Highway chairman Ross Dunlop said 2004 had started well with the company performing to plan.

While addressing the company AGM, he also said the company believed it had improved as a motor insurance business over the past two years.

“We believe that Highway has improved significantly as a motor insurance business since the new management team was appointed two years ago. We intend to build on this sound foundation.

“We are currently examining ways to add complementary businesses that will allow us to broaden our sphere of operations and provide more predictable earnings that are less reliant on the motor insurance underwriting cycle,” said Dunlop.

He added: “We continue to focus on underwriting profit and although premium rates have softened in a number of sectors during the initial months of 2004, there are no signs of insurers aggressively chasing prices down.”

"We expect this soft landing to continue for the remainder of the year.”

He put the good start down to the development of Highway's Choice products.
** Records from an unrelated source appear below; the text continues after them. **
{"spread_in_%_of_r²SCAN's_distance": 4.1, "against_ZBL": "all stop the atoms closer together"}}, {"energy_eV": 10, "distance_Å": {"r²SCAN": 1.773, "LDA": 1.737, "PBE0": 1.773, "ωB97M-V": 1.78, "Hartree–Fock": 1.844, "MP2": 1.78, "CCSD(T)": 1.788, "ZBL": 1.777, "Kr–C": 1.677, "Molière": 1.729}, "formulas'_errors_in_%_of_r²SCAN's_distance": {"ZBL": 0.3, "Kr–C": -5.4, "Molière": -2.5}, "of_the_methods_but_Hartree–Fock": {"spread_in_%_of_r²SCAN's_distance": 2.9, "against_ZBL": "they disagree on the sign"}}, {"energy_eV": 30, "distance_Å": {"r²SCAN": 1.473, "LDA": 1.454, "PBE0": 1.472, "ωB97M-V": 1.476, "Hartree–Fock": 1.502, "MP2": 1.474, "CCSD(T)": 1.478, "ZBL": 1.429, "Kr–C": 1.382, "Molière": 1.448}, "formulas'_errors_in_%_of_r²SCAN's_distance": {"ZBL": -3.0, "Kr–C": -6.2, "Molière": -1.7}, "of_the_methods_but_Hartree–Fock": {"spread_in_%_of_r²SCAN's_distance": 1.6, "against_ZBL": "all stop the atoms farther apart"}}, {"energy_eV": 100, "distance_Å": {"r²SCAN": 1.153, "LDA": 1.145, "PBE0": 1.153, "ωB97M-V": 1.155, "Hartree–Fock": 1.167, "MP2": 1.155, "CCSD(T)": 1.157, "ZBL": 1.096, "Kr–C": 1.076, "Molière": 1.15}, "formulas'_errors_in_%_of_r²SCAN's_distance": {"ZBL": -5.0, "Kr–C": -6.7, "Molière": -0.3}, "of_the_methods_but_Hartree–Fock": {"spread_in_%_of_r²SCAN's_distance": 1.0, "against_ZBL": "all stop the atoms farther apart"}}, {"energy_eV": 300, "distance_Å": {"r²SCAN": 0.86, "LDA": 0.856, "PBE0": 0.86, "ωB97M-V": 0.861, "Hartree–Fock": 0.866, "MP2": 0.861, "CCSD(T)": 0.862, "ZBL": 0.833, "Kr–C": 0.822, "Molière": 0.892}, "formulas'_errors_in_%_of_r²SCAN's_distance": {"ZBL": -3.2, "Kr–C": -4.5, "Molière": 3.7}, "of_the_methods_but_Hartree–Fock": {"spread_in_%_of_r²SCAN's_distance": 0.6, "against_ZBL": "all stop the atoms farther apart"}}, {"energy_eV": 1000, "distance_Å": {"r²SCAN": 0.603, "LDA": 0.601, "PBE0": 0.603, "ωB97M-V": 0.603, "Hartree–Fock": 0.605, "MP2": 0.604, "CCSD(T)": 0.604, "ZBL": 0.588, "Kr–C": 0.582, "Molière": 0.631}, "formulas'_errors_in_%_of_r²SCAN's_distance": {"ZBL": -2.5, "Kr–C": -3.5, "Molière": 4.7}, "of_the_methods_but_Hartree–Fock": {"spread_in_%_of_r²SCAN's_distance": 0.4, "against_ZBL": "all stop the atoms farther apart"}}, {"energy_eV": 3000, "distance_Å": {"r²SCAN": 0.4091, "LDA": 0.4083, "PBE0": 0.409, "ωB97M-V": 0.4091, "Hartree–Fock": 0.4097, "MP2": 0.4093, "CCSD(T)": 0.4094, "ZBL": 0.4061, "Kr–C": 0.4031, "Molière": 0.424}, "formulas'_errors_in_%_of_r²SCAN's_distance": {"ZBL": -0.7, "Kr–C": -1.5, "Molière": 3.6}, "of_the_methods_but_Hartree–Fock": {"spread_in_%_of_r²SCAN's_distance": 0.3, "against_ZBL": "all stop the atoms farther apart"}}]}, "momentum_transfer_cross_section": {"about": "The classical scattering integral of 1 − cos θ over the impact area, at that energy in the centre-of-mass frame, by our own quadrature. A calculated curve counts only where it's positive, so the pair's attraction is left out. The nuclear stopping is the energy that the moving atom loses to one at rest, integrated over the impact area, and so is that area times half its loss in a head-on collision. It's for the elements' mean masses, and leaves out electronic stopping.", "values": [{"energy_eV": 100, "area_Å²": {"r²SCAN": 4.91, "LDA": 4.83, "PBE0": 4.91, "ωB97M-V": 4.93, "Hartree–Fock": 5.04, "MP2": 4.92, "CCSD(T)": 4.94, "ZBL": 4.43, "Kr–C": 4.25, "Molière": 4.79}, "formulas'_errors_in_%_of_r²SCAN's_area": {"ZBL": -9.8, "Kr–C": -13.5, "Molière": -2.5}, "nuclear_stopping": {"K on Te": {"energy_in_the_laboratory_eV": 131, "eV_Å²": {"r²SCAN": 231.0, "ZBL": 208.0}}, "Te on K": {"energy_in_the_laboratory_eV": 426, "eV_Å²": {"r²SCAN": 752.0, "ZBL": 679.0}}}}, {"energy_eV": 300, "area_Å²": {"r²SCAN": 2.89, "LDA": 2.86, "PBE0": 2.89, "ωB97M-V": 2.89, "Hartree–Fock": 2.93, "MP2": 2.89, "CCSD(T)": 2.9, "ZBL": 2.63, "Kr–C": 2.56, "Molière": 2.99}, "formulas'_errors_in_%_of_r²SCAN's_area": {"ZBL": -8.8, "Kr–C": -11.3, "Molière": 3.5}, "nuclear_stopping": {"K on Te": {"energy_in_the_laboratory_eV": 392, "eV_Å²": {"r²SCAN": 406.0, "ZBL": 371.0}}, "Te on K": {"energy_in_the_laboratory_eV": 1279, "eV_Å²": {"r²SCAN": 1330.0, "ZBL": 1210.0}}}}, {"energy_eV": 1000, "area_Å²": {"r²SCAN": 1.44, "LDA": 1.43, "PBE0": 1.44, "ωB97M-V": 1.44, "Hartree–Fock": 1.45, "MP2": 1.44, "CCSD(T)": 1.45, "ZBL": 1.37, "Kr–C": 1.34, "Molière": 1.59}, "formulas'_errors_in_%_of_r²SCAN's_area": {"ZBL": -5.1, "Kr–C": -7.2, "Molière": 10.1}, "nuclear_stopping": {"K on Te": {"energy_in_the_laboratory_eV": 1306, "eV_Å²": {"r²SCAN": 676.0, "ZBL": 641.0}}, "Te on K": {"energy_in_the_laboratory_eV": 4264, "eV_Å²": {"r²SCAN": 2210.0, "ZBL": 2090.0}}}}, {"energy_eV": 3000, "area_Å²": {"r²SCAN": 0.706, "LDA": 0.703, "PBE0": 0.706, "ωB97M-V": 0.706, "Hartree–Fock": 0.709, "MP2": 0.707, "CCSD(T)": 0.708, "ZBL": 0.683, "Kr–C": 0.672, "Molière": 0.772}, "formulas'_errors_in_%_of_r²SCAN's_area": {"ZBL": -3.2, "Kr–C": -4.8, "Molière": 9.3}, "nuclear_stopping": {"K on Te": {"energy_in_the_laboratory_eV": 3919, "eV_Å²": {"r²SCAN": 994.0, "ZBL": 962.0}}, "Te on K": {"energy_in_the_laboratory_eV": 12791, "eV_Å²": {"r²SCAN": 3240.0, "ZBL": 3140.0}}}}]}, "electronic_states": {"about": "In r²SCAN. The screening is the energy as a share of the bare nuclei's repulsion. The spin is the excess of electrons with one spin over those with the other, or 2S. Where S² is well over S(S + 1), the determinant mixes several spin states, and its spin needn't be the true ground state's. Other methods' spins are given where their lowest configuration's differs. A dipole is positive if the second atom's end is. The next configuration's energy is over the lowest's, and is given only where one that was run lies within 1 eV, other than by the coupling of its spins alone.", "values": [{"distance_Å": 0.25, "screening": 0.179, "electrons": "28 σ, 29 π, 12 δ, 2 φ", "spin": 1, "S²": 1.51, "highest_filled_level_eV": -2.62, "dipole_D": 1.5, "spin_in_other_methods": {"PBE0": 3, "ωB97M-V": 3, "Hartree–Fock": 3, "MP2": 3, "CCSD(T)": 3}, "starts_tried": 25}, {"distance_Å": 0.3, "screening": 0.142, "electrons": "29 σ, 30 π, 12 δ", "spin": 3, "S²": 3.75, "highest_filled_level_eV": -3.75, "dipole_D": 0.81, "next_configuration_eV": 0.58, "starts_tried": 20}, {"distance_Å": 0.35, "screening": 0.111, "electrons": "29 σ, 30 π, 12 δ", "spin": 3, "S²": 3.75, "highest_filled_level_eV": -3.79, "dipole_D": 1.81, "next_configuration_eV": 0.82, "starts_tried": 17}, {"distance_Å": 0.4, "screening": 0.0896, "electrons": "28 σ, 31 π, 12 δ", "spin": 1, "S²": 0.76, "highest_filled_level_eV": -3.17, "dipole_D": -3.7, "spin_in_other_methods": {"Hartree–Fock": 3, "MP2": 3}, "next_configuration_eV": 0.1, "starts_tried": 16}, {"distance_Å": 0.45, "screening": 0.0734, "electrons": "28 σ, 31 π, 12 δ", "spin": 1, "S²": 0.76, "highest_filled_level_eV": -3.14, "dipole_D": -4.01, "spin_in_other_methods": {"Hartree–Fock": 3}, "next_configuration_eV": 0.59, "starts_tried": 15}, {"distance_Å": 0.5, "screening": 0.0612, "electrons": "29 σ, 30 π, 12 δ", "spin": 3, "S²": 3.76, "highest_filled_level_eV": -3.31, "dipole_D": -4.69, "next_configuration_eV": 0.78, "starts_tried": 18}, {"distance_Å": 0.6, "screening": 0.0429, "electrons": "30 σ, 30 π, 11 δ", "spin": 3, "S²": 3.76, "highest_filled_level_eV": -3.71, "dipole_D": -2.75, "spin_in_other_methods": {"LDA": 1}, "next_configuration_eV": 0.38, "starts_tried": 22}, {"distance_Å": 0.7, "screening": 0.0298, "electrons": "30 σ, 30 π, 11 δ", "spin": 3, "S²": 3.76, "highest_filled_level_eV": -3.23, "dipole_D": -0.87, "starts_tried": 23}, {"distance_Å": 0.8, "screening": 0.0216, "electrons": "30 σ, 31 π, 10 δ", "spin": 3, "S²": 3.76, "highest_filled_level_eV": -3.51, "dipole_D": -1.69, "next_configuration_eV": 0.51, "starts_tried": 19}, {"distance_Å": 0.9, "screening": 0.0162, "electrons": "30 σ, 32 π, 9 δ", "spin": 1, "S²": 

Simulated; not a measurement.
{"formula": "Ba3Pt7Al2", "space_group": "R-3m", "property": "relaxed structure and formation energy", "method": {"name": "r²SCAN", "program": "our DFT code", "known_error": "On alloys and other crystals with few anions or none in our tests, it missed measured formation enthalpies by 0.05 eV per atom and volumes by 1.5% on average. Its competing phases and elements may have used any of our builds. Put on one zero, their energies agreed within 0.13 meV per atom in nine of ten, but about one magnetic run in fifty ended in another state."}, "notes": ["A learned potential took the relaxation's first steps, and DFT finished it. No distortion of lower symmetry was looked for, except any that an order of spins or orbitals brings, so the crystal may be unstable against one.", "The values with spin–orbit coupling rest on a further run, with no atom moved. All the others leave it out. In our tests on six compounds, our DFT code and VASP differed by 0.01 eV per atom on average in the coupling's effect on the formation energy.", "The hull is built from a list of measured and predicted phases of these elements, in the same method. Most of those were relaxed by a learned potential and then loosely by DFT, which in a few left the potential's cell as it was.", "In our tests the cohesive energies of 22 transition metals missed by 0.4 eV per atom on average, and a compound carries its elements' errors in proportion.", "The states at the Fermi level are averaged over about 0.1 eV.", "A label such as Ba1 counts that element's sites, in the structure's order.", "The formation energy is relative to bcc Ba, fcc Pt and fcc Al.", "Our list of phases has no other structure of this formula, so none was compared."], "values": {"formation_energy_eV_per_atom": -0.961, "energy_above_hull_meV_per_atom": 1, "cohesive_energy_eV_per_atom": 5.38, "band_gap_eV": 0.0, "states_at_fermi_level_per_eV_per_atom": 0.37, "unenhanced_sommerfeld_coefficient_mJ_per_K2_per_mol_of_atoms": 0.87, "density_g_per_cm3": 12.44, "volume_Å3_per_atom": 20.38, "magnetic_order": "none", "formation_energy_with_spin_orbit_eV_per_atom": -0.92, "band_gap_with_spin_orbit_eV": 0.0, "states_at_fermi_level_with_spin_orbit_per_eV_per_atom": 0.4, "dimensions_of_bonding": 3, "is_polar": false, "nearest_neighbours_Å": {"Pt–Al": 2.51, "Pt–Pt": 2.82, "Ba–Al": 3.32, "Ba–Pt": 3.35}, "neighbours": {"Ba1": "6 Al at 3.32 Å, 12 Pt at 3.45 Å and 2 Ba at 3.63 Å", "Ba2": "12 Pt (6 at 3.35, 3 at 3.38 and 3 at 3.46 Å) and 4 Ba (3 at 3.56 and 1 at 3.63 Å)", "Pt1": "6 Pt at 2.88 Å and 6 Ba at 3.38 Å [icosahedron]", "Pt2": "2 Al at 2.51 and 2.54 Å (82° apart), 5 Pt (2 at 2.82, 1 at 2.88 and 2 at 2.93 Å) and 5 Ba (2 at 3.35, 2 at 3.45 and 1 at 3.46 Å)", "Al": "6 Pt (3 at 2.51 and 3 at 2.54 Å), 3 Ba at 3.32 Å and 3 Al at 3.32 Å"}, "lowest_mixture_of_other_formulas": [{"formula": "Ba2Pt3", "space_group": "Cmce", "share_of_atoms": 0.417, "formation_energy_eV_per_atom": -0.903, "structure_is_from": "OQMD"}, {"formula": "PtAl", "space_group": "P2_13", "share_of_atoms": 0.333, "formation_energy_eV_per_atom": -1.11, "structure_is_from": "the Materials Project"}, {"formula": "BaPt2", "space_group": "Fd-3m", "share_of_atoms": 0.25, "formation_energy_eV_per_atom": -0.863, "structure_is_from": "the Materials Project"}], "energy_above_that_mixture_meV_per_atom": 1}, "structure": {"cell": {"a": 5.75, "c": 25.625}, "sites": [["Ba", "3a", 0, 0, 0], ["Ba", "6c", 0, 0, 0.1415], ["Pt", "3b", 0, 0, 0.5], ["Pt", "18h", 0.1635, 0.8365, 0.4075], ["Al", "6c", 0, 0, 0.3313]], "relaxed_in": "r²SCAN", "before_relaxation": {"source": "a guess, made by putting other elements into another crystal's structure, and relaxing or resizing it with learned potentials", "space_group": "R-3m", "cell": {"a": 5.747, "c": 25.662}, "sites": [["Ba", "3a", 0, 0, 0], ["Ba", "6c", 0, 0, 0.1417], ["Pt", "3b", 0, 0, 0.5], ["Pt", "18h", 0.1644, 0.8356, 0.4075], ["Al", "6c", 0, 0, 0.3319]]}}, "notes_on_the_results": {"notes": ["The relaxed crystal is itself among the listed phases, one built by analogy with a form of Ba₃Pt₇B₂.", "No lower state came from starting with parallel spins."]}, "run_times": {"relaxation_and_ground_state": ["The learned potential PET-MAD, first guess at the structure, which DFT may not use (12 atoms): 13 s on 4 vCPUs (AMD EPYC).", "Our DFT code, r²SCAN single point, 5 runs (12 atoms): from 11 s (196 k-points, light settings) to 22 s (392 k-points) on 4 vCPUs (AMD EPYC), summing to 82 s.", "Our DFT code, r²SCAN relaxation (12 atoms, 196 k-points, 5 steps): 10 s on 16 vCPUs (AMD EPYC).", "Our DFT code, r²SCAN single point with band energies (12 atoms, 196 k-points, bands at 98 k-points): 12 s on 16 vCPUs (AMD EPYC).", "Our DFT code, r²SCAN single point with density of states (12 atoms, 108 k-points, 864-point k-mesh for the density of states): 13 s on 16 vCPUs (AMD EPYC).", "Our DFT code, r²SCAN+SOC single point with density of states (12 atoms, 108 k-points, 864-point k-mesh for the density of states): 29 s on 16 vCPUs (AMD EPYC).", "Together these used 23 vCPU-minutes."]}}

45.81], [-5.66, -8.35, 44.87], [-6.96, -6.12, 43.97], [-5.66, -8.35, 42.13], [-6.96, -6.12, 41.22], [-4.36, -6.12, 40.3], [-6.96, -6.12, 38.47], [-4.36, -6.12, 37.55], [-5.66, -8.35, 36.63], [-4.36, -6.12, 34.8], [-5.66, -8.35, 33.88], [-6.96, -6.12, 32.96], [-5.66, -8.35, 31.13], [-6.95, -6.14, 30.19], [-4.34, -6.1, 29.25], [-6.91, -6.33, 27.37], [-4.31, -6.12, 26.46], [-6.02, -9.27, 25.28]], "largest_force_eV_per_A": 0.017}, "notes_on_the_results": {"warnings": ["In r²SCAN's narrower gaps the two crystals' bands overlap, so charge that passes between them may make the offsets too small."]}, "run_times": ["structure search with the learned potential PET-MAD and D3 (259 atoms): 420 s on 16 vCPUs (AMD EPYC).", "r²SCAN+rVV10 potentials and edges of a bulk crystal in our DFT code, 2 runs (2 to 3 atoms): 4 s each on 16 vCPUs (AMD EPYC).", "HSE06 band edges of a bulk crystal in our DFT code, 2 runs (2 to 3 atoms): 5 to 9 s each on 16 vCPUs (AMD EPYC).", "r²SCAN+rVV10 relaxation of a slab in our DFT code (259 atoms): 1,730 s on 60 vCPUs (Intel Xeon).", "r²SCAN+rVV10 single point of a slab in our DFT code (259 atoms): 480 s on 60 vCPUs (AMD EPYC).", "r²SCAN+rVV10 relaxation of a slab in our DFT code, 2 runs (112 to 147 atoms): 53 to 128 s each on 16 vCPUs (AMD EPYC).", "r²SCAN+rVV10 single point of a slab in our DFT code, 2 runs (112 to 147 atoms): 39 to 89 s each on 16 vCPUs (AMD EPYC).", "r²SCAN+rVV10 relaxation of a slab in our DFT code, with no result as it stopped with an error, 2 runs: 991 to 1,010 s each on 16 vCPUs (Intel Xeon)."]}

Dunlop said they were much better equipped to succeed in the more competitive market leading to improved claims frequency, average premium and volumes compared with the same period in 2003.

Dunlop said the company was anticipating two exceptional charges during the 2004 year of account.

It said professional fees and expenses from the aborted merger with Cox Insurance are estimated to reach approximately £0.8m.

In addition a Financial Services Compensation Scheme levy to pay general insurance claims, such as those arising from the dealings of Independent Insurance and Chester Street was expected.

Highway said it believed its share of the £130m market levy would be approximately £1.3m, but that final figures were not yet known.